If you haven’t already made an “About” or “About Me” page for your website, now’s the time. Make that page and add it as a menu item. Write something about yourself and your career mission on this page. Include a couple of relevant images.

Two things I’d strongly encourage you to include on your About Me page are a vlog and a license. A short vlog, 30 seconds is fine, is a great way to let visitors “meet” you. As you know from your own web surfing experience, a bit of video can really connect you to someone in ways that words and pix alone can’t quite do. You could say something like:

Hi, I’m Glenn Zucman. I’m a visual artist in Los Angeles. My Intermedia art practice ranges from robotic projects to online identity activities. I teach art at Long Beach State, and I’m the former host of the arts interview radio broadcasts Strange Angels for KBeach Radio and Border Patrol for American Public Media. Thank you for visiting my website, I hope you enjoy the work, and just click on the ‘contact’ button if you have questions about anything. Thanks a lot!

You should also let peeps know how you’ve chosen to license your work. Can they put your photo on their website? Can they remix it? Can they publish it in their textbook?

  • Copyright All Rights Reserved – most restrictive choice
  • Public Domain – most open choice

In-between those 2 extremes are the 6 flavors of Creative Commons licenses:

  • Creative Commons, Non-Commercial, No-Derivatives is pretty close to Copyright All Rights Reserved and will probably serve the needs of people who mostly want to retain rights.
  • Creative Commons, Attribution is pretty close to Public Domain and will probably serve the needs of people who mostly want to share their work.
  • Creative Commons, Non-Commercial is a nice middle ground: it lets other people “like you” do remixes and mashups on YouTube and elsewhere, but it doesn’t allow commercial use.

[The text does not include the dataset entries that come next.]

Computed values

Calculations on S<sub>7</sub>Sn<sub>4</sub>Te (P3m1, trigonal) with HISS yield an electron effective mass of 0.43 m_e.

Calculations on Br<sub>3</sub>C<sub>2</sub>N (P2<sub>1</sub>/c, monoclinic) (at 1.5 GPa) with LDA yield a computed smallest direct gap of 2.981 eV.

Calculations on BiCu<sub>2</sub>LaO<sub>2</sub>Te<sub>2</sub> (Cmm2, orthorhombic) (Cmm2 order) with PBEsol (remark: doubtful: it relaxed to a cell whose proportions differ from the given one's by over 8%) yield a hole mass (harmonic mean over directions) of 0.469 m_e and an energy relative to the P4mm order of -4.325 meV/atom.

Calculations on AgSeTl (P4/nmm, tetragonal) with rev-vdW-DF2 yield an elastic constant C11 of 49.42 GPa, an elastic constant C12 of 22.02 GPa, an elastic constant C13 of 31.14 GPa, an elastic constant C33 of 39.68 GPa and an elastic constant C44 of -0.90 GPa.

With r2SCAN, we obtain for Al<sub>3</sub>S<sub>4</sub> (Cmmm, orthorhombic) an elastic Debye temperature of 554.5 K.

Calculations on HfSe<sub>8</sub>TaTiZr (Cm, monoclinic) (at 4 GPa) with rev-vdW-DF2 yield a volume of 21.4 Å³/atom.

With PET-OMat-S (machine-learned potential), we obtain for FeIn<sub>3</sub>Mg (Pm-3m, cubic) (remark: not the ground state) a volume of 25.1 Å³/atom.

Calculations on CuNiO<sub>2</sub> (C2/m, monoclinic) (spins 120° spiral) with HSE06 yield a magnetic moment of 0.00 μB/atom.

Calculations on CuH<sub>4</sub>Sr (I4/mcm, tetragonal) with PBEsol yield a volume of 11.7 Å³/atom.

With r2SCAN, we obtain for AsB<sub>4</sub>PSb<sub>2</sub> (Amm2, orthorhombic) a hole mass (harmonic mean over directions) of 0.220 m_e.

With PET-OMAD-S (machine-learned potential), we obtain for PTa (Fm-3m, cubic) a bulk modulus of 195 GPa. Experiment gives PTa (I41md) a bulk modulus of 225 GPa (synchrotron XRD in a diamond anvil cell).

Calculations on GeTa (P6<sub>3</sub>/mmc, hexagonal) with r2SCAN yield a density of 9.673 g/cm³, a mean distance to the nearest neighbour of 2.544 Å, a lattice constant a of 4.445 Å, a lattice constant c of 5.087 Å and a mean distance from the Ta site to its 4 nearest neighbours of 2.555 Å.

With PET-OMat-S (machine-learned potential), we obtain for CuO<sub>2</sub>Zn (P3m1, trigonal) (+1% uniaxial strain along [1-100]) an energy relative to the unstrained cell of 0.423 meV/atom and a uniaxial stress, positive in tension of 1.076 GPa.

Calculations on MgPt<sub>3</sub> (I4/mmm, tetragonal) with PBEsol yield a bulk modulus of 208 GPa.

Calculations on Ag3TlGa2Te6 (I-4) with r2SCAN yield a density of 6.157 g/cm³, a mean distance to the nearest neighbour of 2.700 Å, a lattice constant a of 6.425 Å, a lattice constant c of 37.45 Å and a mean distance from the Te site to its 4 nearest neighbours of 2.759 Å.

With TASK, we obtain for HfS<sub>2</sub> (P-6m2, hexagonal) a median energy of the optical transitions of 6.505 eV.

Calculations on FeGa<sub>2</sub>MnNi<sub>4</sub> (P4/mmm, tetragonal) (+3% uniaxial strain along [001]) with r2SCAN yield a magnetic moment of 1.11 μB/atom.

Calculations on BaCuF<sub>6</sub>Ni (C2, monoclinic) with PBEsol yield a largest spin moment on one atom of 1.751 μB.

With r2SCAN, we obtain for Co<sub>3</sub>N (P6<sub>3</sub>22, hexagonal) (spins alternating (0001) planes) a volume of 9.7 Å³/atom.

With r2SCAN, we obtain for AlGaNi<sub>6</sub>Si<sub>4</sub> (P6/mmm, hexagonal) a bulk modulus of 175 GPa.

With PET-OMAD-S (machine-learned potential), we obtain for NbS<sub>2</sub>Se<sub>6</sub>Sn<sub>3</sub> (P3m1, trigonal) (remark: doubtful: it includes the strain energy of another functional's geometry) a formation energy of -0.46 eV/atom.

With r2SCAN, we obtain for PtAu5 (P-62m) (-2% uniaxial strain along [1-100]) (remark: doubtful) an energy relative to the unstrained cell of 3.612 meV/atom.

Calculations on AgCoNi<sub>6</sub> (P2/m, monoclinic) with EAM (force field) yield a volume of 11.9 Å³/atom.

Calculations on Li<sub>2</sub>O<sub>7</sub>Si<sub>3</sub> (Pbcm, orthorhombic) (+1.6% uniaxial strain along [100]) with PET-OMat-S (machine-learned potential) yield an energy relative to the unstrained cell of 0.819 meV/atom and a uniaxial stress, positive in tension of 1.333 GPa.

Calculations on Li6MoO6 (R-3) with PET-MAD-S 1.6 (machine-learned potential) yield an elastic constant C44 of 57.96 GPa, a Poisson's ratio (Hill average) of 0.242, a longitudinal speed of sound in a polycrystal of 6.543 km/s, a transverse speed of sound in a polycrystal of 3.817 km/s and an elastic Debye temperature of 599.4 K.

Calculations on La<sub>3</sub>Mg<sub>3</sub>Pd<sub>2</sub>Ru (P-62m, hexagonal) with PET-OMat-S (machine-learned potential) yield an elastic constant C44 of 28.91 GPa, a Poisson's ratio (Hill average) of 0.381, a longitudinal speed of sound in a polycrystal of 3.587 km/s, a transverse speed of sound in a polycrystal of 1.573 km/s and an elastic Debye temperature of 184.1 K.

Calculations on CoGe<sub>2</sub> (P4<sub>2</sub>/mnm, tetragonal) with r2SCAN yield a volume of 16.5 Å³/atom.

Calculations on AgMg<sub>4</sub>NiPd<sub>2</sub> (R-3m, rhombohedral) with PBEsol yield a volume of 15.6 Å³/atom.

With HSE06, we obtain for GaLi<sub>2</sub>Se<sub>4</sub>Tl (I-42m, tetragonal) a volume of 25.0 Å³/atom.

Calculations on MnS<sub>2</sub>Zn (P3m1, trigonal) (spins ferromagnetic) with SCAN yield a largest spin moment on one atom of 4.315 μB.

With r2SCAN, we obtain for GeInMn (I4mm, tetragonal) a mean distance to the nearest neighbour of 2.696 Å, a lattice constant a of 3.371 Å, a lattice constant c of 10.00 Å and a mean distance from the In site to its 10 nearest neighbours of 3.090 Å.

With PBEsol, we obtain for CGaOY (R-3m, rhombohedral) (on the lattice of YAlCO) a shear modulus (Hill average) of 100.4 GPa, a Young's modulus (Hill average) of 251.5 GPa, an elastic constant C11 of 328.2 GPa, an elastic constant C12 of 85.79 GPa and an elastic constant C13 of 109.0 GPa.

So if NBC or the New York Times suddenly want to use you work, they still have to contact you, and you could negotiate a licensing fee with them.

You can get the embed code for the Creative Commons license of your choice here: creativecommons.org/choose

Contact Page

You should either make a separate contact page, or add contact info as part of your About page. Some of you will be fine giving your email out. Some of you will not. Either way you can add an easy Contact Form that lets people contact you through your website, without giving your email out.

Your Blog Post

For you blog post about this Activity, shoot some screen caps of your website “Before” and “After.” Write about your goals for your website. Who is your audience? What do you want to communicate to them? How are you achieving this?